MW Facilitators 'Fridays on Zoom' Meditations
Becoming who we really are and living that in the world can be the work of a lifetime for some people, especially if you have been brought up in an atmosphere where you were not validated and loved just for who you were.
Even though each one of us is born perfect and is naturally wired to receive and give love, if we don’t receive unconditional love, touch, attention and validation from parents or caregivers in childhood based on who we are, not what we do or how we behave, over time we can slowly lose touch with our true selves.
Unfortunately, this lack of intrinsic validation and love in childhood is the lived experience of many people, and if the lack of love and validation is extreme – as in the case of Romanian orphan children, children can actually develop into adults with reduced brain function who end up struggling in many areas of life.

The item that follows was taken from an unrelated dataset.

According to an ML model of the study of adsorption in HSE06+D4 (starting from r2SCAN's structures), the (0 1 0) face of NbTiBC [Cmcm] has an adsorption energy of H by HSE06+D4 of -0.84 eV.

Though many people associate child abuse with very clear and obvious things such as physical and sexual abuse, failing to meet a child’s emotional needs is also abuse. This might happen in a variety of ways, but one of the most pervasive is when adults actually use the child to meet their unmet needs for unconditional love from their own parents. So instead of loving and validating the child, they expect the child to love and validate them. The child then grows up and learns that in order to survive and get the basic crumbs of love and affection they need, they have to tune into the needs of others and do their best to meet those needs. This might include becoming highly sensitive to the emotions of their parents and repressing their own self-expression so as not to trigger the unconscious reactivity of their parents and ‘get into trouble’.
The end result of this is that by the time the child is ready to leave such a home environment, their real self has become buried and repressed through the warping of their personality that has happened over the years as they have shrunk themselves so as not to trigger the anger or rage of their parents.